You are viewing a plain text version of this content. The canonical link for it is here.

Posted to solr-user@lucene.apache.org by Stan Lee <sl...@gmail.com> on 2016/08/16 13:15:22 UTC

What's the best practices for indexing XML Content with dynamic XML Elements (SOLR 6.1) ?

We currently have a Microsoft SQL table with a XML datatype. We use DIH to
import the XML Content as is, that is not using the XPathEntityProcessor.
If the elements of the XML content is known, XPathEntity make sense. Could
someone kindly suggest the right way of handling such scenario, without
impacting search performance?
Which tokenizer should we be using?


Thanks.

Re: What's the best practices for indexing XML Content with dynamic XML Elements (SOLR 6.1) ?

Posted by Stan Lee <sl...@gmail.com>.

Sorry for not being specific. I believe this SOLR plugin (LUX) may fit my
scenario (query without knowing the tag in advance).
http://luxdb.org/README.html

On Tue, Aug 16, 2016 at 12:18 PM, Erick Erickson <er...@gmail.com>
wrote:

> You haven't really described the scenario you want
> to implement. I get that you have raw XML of an
> unknown structure. What do you want to _do_ with that?
>
> 1> if all you want to do is index the data (i.e. strip the tags)
> try HtmlStripCharFilterFactory.
> 2> If you want to intelligently take content of the XML
> and ingest it into specific Solr fields, I don't think you'll be
> able to do that without writing some specific code to
> parse the XML, explore it and "do the right thing" with it
> which will probably involve SolrJ, an XML parser and
> some programming.
>
> Best,
> Erick
>
> On Tue, Aug 16, 2016 at 6:15 AM, Stan Lee <sl...@gmail.com> wrote:
> > We currently have a Microsoft SQL table with a XML datatype. We use DIH
> to
> > import the XML Content as is, that is not using the XPathEntityProcessor.
> > If the elements of the XML content is known, XPathEntity make sense.
> Could
> > someone kindly suggest the right way of handling such scenario, without
> > impacting search performance?
> > Which tokenizer should we be using?
> >
> >
> > Thanks.
>

Re: What's the best practices for indexing XML Content with dynamic XML Elements (SOLR 6.1) ?

Posted by Erick Erickson <er...@gmail.com>.

You haven't really described the scenario you want
to implement. I get that you have raw XML of an
unknown structure. What do you want to _do_ with that?

1> if all you want to do is index the data (i.e. strip the tags)
try HtmlStripCharFilterFactory.
2> If you want to intelligently take content of the XML
and ingest it into specific Solr fields, I don't think you'll be
able to do that without writing some specific code to
parse the XML, explore it and "do the right thing" with it
which will probably involve SolrJ, an XML parser and
some programming.

Best,
Erick

On Tue, Aug 16, 2016 at 6:15 AM, Stan Lee <sl...@gmail.com> wrote:
> We currently have a Microsoft SQL table with a XML datatype. We use DIH to
> import the XML Content as is, that is not using the XPathEntityProcessor.
> If the elements of the XML content is known, XPathEntity make sense. Could
> someone kindly suggest the right way of handling such scenario, without
> impacting search performance?
> Which tokenizer should we be using?
>
>
> Thanks.

-*-*-

• _The problem_: In the mailing-list thread on indexing XML content in SOLR 6.1, what does Erick Erickson say to try if all you want to do is index the data by stripping the tags?

-*-*-

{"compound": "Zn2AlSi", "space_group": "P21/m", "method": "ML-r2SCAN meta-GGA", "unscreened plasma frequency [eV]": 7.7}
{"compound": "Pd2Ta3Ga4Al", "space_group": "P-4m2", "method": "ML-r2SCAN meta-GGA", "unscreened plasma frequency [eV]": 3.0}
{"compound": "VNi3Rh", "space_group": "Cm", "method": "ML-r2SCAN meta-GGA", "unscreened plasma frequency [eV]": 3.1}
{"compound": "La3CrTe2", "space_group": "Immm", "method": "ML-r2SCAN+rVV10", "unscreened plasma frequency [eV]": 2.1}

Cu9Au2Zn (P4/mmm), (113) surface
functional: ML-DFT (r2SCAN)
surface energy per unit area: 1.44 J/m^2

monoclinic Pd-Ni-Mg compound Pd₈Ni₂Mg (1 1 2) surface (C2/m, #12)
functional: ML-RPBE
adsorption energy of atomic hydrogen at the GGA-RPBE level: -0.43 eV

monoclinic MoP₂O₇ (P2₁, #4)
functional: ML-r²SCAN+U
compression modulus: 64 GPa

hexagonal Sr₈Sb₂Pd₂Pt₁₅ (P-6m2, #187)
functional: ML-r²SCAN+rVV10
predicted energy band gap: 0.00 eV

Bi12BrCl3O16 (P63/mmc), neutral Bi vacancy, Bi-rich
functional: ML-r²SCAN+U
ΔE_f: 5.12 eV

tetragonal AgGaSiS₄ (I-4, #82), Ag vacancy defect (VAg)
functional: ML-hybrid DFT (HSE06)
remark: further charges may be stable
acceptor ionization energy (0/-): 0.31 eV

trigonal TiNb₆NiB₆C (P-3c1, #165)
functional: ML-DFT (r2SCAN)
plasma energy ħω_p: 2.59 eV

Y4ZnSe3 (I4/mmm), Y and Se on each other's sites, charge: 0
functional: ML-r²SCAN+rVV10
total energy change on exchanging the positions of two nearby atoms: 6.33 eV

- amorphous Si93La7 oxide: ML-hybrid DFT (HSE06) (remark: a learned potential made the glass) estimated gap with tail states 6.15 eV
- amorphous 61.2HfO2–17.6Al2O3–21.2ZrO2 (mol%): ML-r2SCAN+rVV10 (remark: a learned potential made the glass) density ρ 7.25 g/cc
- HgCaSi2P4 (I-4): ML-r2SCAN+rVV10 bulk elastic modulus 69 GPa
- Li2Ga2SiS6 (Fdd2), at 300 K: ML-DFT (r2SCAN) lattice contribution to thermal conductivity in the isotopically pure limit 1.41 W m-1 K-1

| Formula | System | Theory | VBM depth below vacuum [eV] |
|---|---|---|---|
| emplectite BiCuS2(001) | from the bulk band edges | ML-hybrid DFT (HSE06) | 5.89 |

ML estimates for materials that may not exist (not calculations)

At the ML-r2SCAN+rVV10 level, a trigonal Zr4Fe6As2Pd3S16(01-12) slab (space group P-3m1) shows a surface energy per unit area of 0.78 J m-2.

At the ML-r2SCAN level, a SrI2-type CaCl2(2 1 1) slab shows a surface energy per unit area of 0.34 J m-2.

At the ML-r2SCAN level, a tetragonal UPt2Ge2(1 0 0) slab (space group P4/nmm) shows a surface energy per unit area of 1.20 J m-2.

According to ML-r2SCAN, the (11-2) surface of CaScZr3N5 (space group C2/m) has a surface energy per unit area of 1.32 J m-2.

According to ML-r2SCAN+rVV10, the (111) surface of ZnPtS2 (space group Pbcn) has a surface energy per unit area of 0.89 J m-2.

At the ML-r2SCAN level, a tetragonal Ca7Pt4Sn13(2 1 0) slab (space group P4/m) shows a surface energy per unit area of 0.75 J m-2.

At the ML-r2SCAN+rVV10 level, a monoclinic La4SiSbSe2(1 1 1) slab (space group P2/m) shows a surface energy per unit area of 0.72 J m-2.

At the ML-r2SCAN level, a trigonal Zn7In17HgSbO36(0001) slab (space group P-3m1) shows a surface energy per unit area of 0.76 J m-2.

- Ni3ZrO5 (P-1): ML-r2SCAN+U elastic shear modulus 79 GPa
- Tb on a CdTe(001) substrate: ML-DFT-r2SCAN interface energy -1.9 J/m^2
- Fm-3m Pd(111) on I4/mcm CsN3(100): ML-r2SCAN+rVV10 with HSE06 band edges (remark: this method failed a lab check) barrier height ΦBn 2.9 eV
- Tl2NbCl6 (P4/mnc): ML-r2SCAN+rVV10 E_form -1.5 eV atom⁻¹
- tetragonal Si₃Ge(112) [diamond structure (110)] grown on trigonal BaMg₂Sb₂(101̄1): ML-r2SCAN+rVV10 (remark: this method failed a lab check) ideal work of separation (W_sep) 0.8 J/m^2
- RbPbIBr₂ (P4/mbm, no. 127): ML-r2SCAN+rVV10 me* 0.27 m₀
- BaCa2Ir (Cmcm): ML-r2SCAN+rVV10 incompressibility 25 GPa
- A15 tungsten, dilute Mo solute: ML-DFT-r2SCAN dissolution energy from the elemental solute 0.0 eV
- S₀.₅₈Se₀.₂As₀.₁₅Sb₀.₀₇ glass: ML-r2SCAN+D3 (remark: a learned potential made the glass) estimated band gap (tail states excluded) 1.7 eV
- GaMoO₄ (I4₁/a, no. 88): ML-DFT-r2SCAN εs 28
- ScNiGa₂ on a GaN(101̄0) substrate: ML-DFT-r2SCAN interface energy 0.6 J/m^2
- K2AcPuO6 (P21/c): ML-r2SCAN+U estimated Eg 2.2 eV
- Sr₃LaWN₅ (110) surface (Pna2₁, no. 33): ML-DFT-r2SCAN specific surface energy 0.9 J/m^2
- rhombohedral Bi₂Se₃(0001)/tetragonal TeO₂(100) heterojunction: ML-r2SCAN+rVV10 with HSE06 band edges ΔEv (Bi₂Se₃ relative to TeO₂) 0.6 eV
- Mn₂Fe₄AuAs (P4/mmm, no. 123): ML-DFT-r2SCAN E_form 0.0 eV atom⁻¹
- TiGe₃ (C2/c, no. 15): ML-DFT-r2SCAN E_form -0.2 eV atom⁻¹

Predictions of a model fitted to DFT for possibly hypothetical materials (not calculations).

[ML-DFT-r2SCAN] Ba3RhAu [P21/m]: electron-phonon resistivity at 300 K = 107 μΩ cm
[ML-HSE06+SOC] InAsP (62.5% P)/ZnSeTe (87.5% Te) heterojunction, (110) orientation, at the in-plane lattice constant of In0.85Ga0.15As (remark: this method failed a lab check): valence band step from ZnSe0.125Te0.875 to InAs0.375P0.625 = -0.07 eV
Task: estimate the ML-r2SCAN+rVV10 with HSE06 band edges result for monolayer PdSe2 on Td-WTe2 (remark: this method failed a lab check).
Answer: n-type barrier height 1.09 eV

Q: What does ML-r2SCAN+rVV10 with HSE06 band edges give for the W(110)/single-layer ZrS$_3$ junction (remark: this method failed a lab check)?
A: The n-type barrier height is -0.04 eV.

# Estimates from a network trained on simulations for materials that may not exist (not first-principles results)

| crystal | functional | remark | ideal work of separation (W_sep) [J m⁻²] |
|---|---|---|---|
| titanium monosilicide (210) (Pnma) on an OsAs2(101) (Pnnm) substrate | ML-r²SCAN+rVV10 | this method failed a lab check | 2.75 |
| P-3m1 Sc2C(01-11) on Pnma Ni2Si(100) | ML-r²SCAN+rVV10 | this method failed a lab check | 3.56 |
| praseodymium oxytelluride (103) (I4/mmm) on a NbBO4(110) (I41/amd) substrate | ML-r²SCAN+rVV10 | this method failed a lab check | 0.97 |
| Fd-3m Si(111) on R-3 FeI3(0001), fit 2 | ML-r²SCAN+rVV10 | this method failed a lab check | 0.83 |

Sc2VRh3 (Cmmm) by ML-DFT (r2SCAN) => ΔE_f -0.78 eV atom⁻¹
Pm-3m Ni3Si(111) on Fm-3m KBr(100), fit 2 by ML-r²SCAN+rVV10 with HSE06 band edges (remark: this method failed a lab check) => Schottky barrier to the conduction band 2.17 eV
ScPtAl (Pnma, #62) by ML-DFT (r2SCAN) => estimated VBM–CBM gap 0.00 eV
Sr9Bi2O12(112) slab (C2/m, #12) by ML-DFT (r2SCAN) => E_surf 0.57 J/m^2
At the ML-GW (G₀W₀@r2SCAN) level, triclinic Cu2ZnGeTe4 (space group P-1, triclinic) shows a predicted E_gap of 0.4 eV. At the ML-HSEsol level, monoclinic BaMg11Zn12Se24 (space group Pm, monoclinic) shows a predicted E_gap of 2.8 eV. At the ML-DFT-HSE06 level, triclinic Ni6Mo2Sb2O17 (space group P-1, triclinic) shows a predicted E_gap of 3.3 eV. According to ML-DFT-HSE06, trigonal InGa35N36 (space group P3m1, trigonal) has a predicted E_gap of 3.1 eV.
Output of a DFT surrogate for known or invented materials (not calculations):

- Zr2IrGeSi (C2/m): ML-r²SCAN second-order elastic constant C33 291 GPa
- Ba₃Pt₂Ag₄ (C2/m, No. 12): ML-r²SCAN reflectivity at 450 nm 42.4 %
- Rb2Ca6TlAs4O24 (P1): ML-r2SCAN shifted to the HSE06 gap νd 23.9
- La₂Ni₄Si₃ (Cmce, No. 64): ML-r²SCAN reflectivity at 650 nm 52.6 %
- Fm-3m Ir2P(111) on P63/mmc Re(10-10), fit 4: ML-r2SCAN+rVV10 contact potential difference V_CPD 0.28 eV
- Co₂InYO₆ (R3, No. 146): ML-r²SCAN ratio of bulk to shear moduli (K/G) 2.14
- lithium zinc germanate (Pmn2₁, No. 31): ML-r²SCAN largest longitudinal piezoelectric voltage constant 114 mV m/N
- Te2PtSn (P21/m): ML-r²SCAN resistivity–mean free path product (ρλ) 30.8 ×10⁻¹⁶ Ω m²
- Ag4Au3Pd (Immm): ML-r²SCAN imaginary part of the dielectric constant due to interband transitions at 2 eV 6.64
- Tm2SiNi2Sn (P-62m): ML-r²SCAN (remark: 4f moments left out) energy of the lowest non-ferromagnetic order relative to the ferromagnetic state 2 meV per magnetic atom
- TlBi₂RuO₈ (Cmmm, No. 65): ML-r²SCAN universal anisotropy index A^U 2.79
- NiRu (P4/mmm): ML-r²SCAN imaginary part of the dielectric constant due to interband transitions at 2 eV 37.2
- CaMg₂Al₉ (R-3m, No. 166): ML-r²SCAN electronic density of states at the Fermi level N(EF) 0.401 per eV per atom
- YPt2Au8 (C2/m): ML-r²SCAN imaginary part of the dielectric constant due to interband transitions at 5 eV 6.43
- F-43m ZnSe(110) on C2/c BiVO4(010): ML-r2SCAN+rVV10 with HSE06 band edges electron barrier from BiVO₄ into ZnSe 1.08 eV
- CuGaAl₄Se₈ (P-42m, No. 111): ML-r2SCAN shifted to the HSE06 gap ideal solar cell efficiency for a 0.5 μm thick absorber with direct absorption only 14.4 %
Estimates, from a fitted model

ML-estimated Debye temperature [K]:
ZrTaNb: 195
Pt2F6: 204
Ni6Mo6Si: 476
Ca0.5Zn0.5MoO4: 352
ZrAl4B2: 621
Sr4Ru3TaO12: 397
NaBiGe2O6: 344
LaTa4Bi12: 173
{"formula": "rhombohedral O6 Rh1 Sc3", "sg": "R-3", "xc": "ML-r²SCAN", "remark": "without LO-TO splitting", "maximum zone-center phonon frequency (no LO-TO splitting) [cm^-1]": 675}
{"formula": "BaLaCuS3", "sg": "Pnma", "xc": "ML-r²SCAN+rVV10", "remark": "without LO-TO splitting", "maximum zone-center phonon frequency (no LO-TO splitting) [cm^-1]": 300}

-*-*-

• _Answer_: HtmlStripCharFilterFactory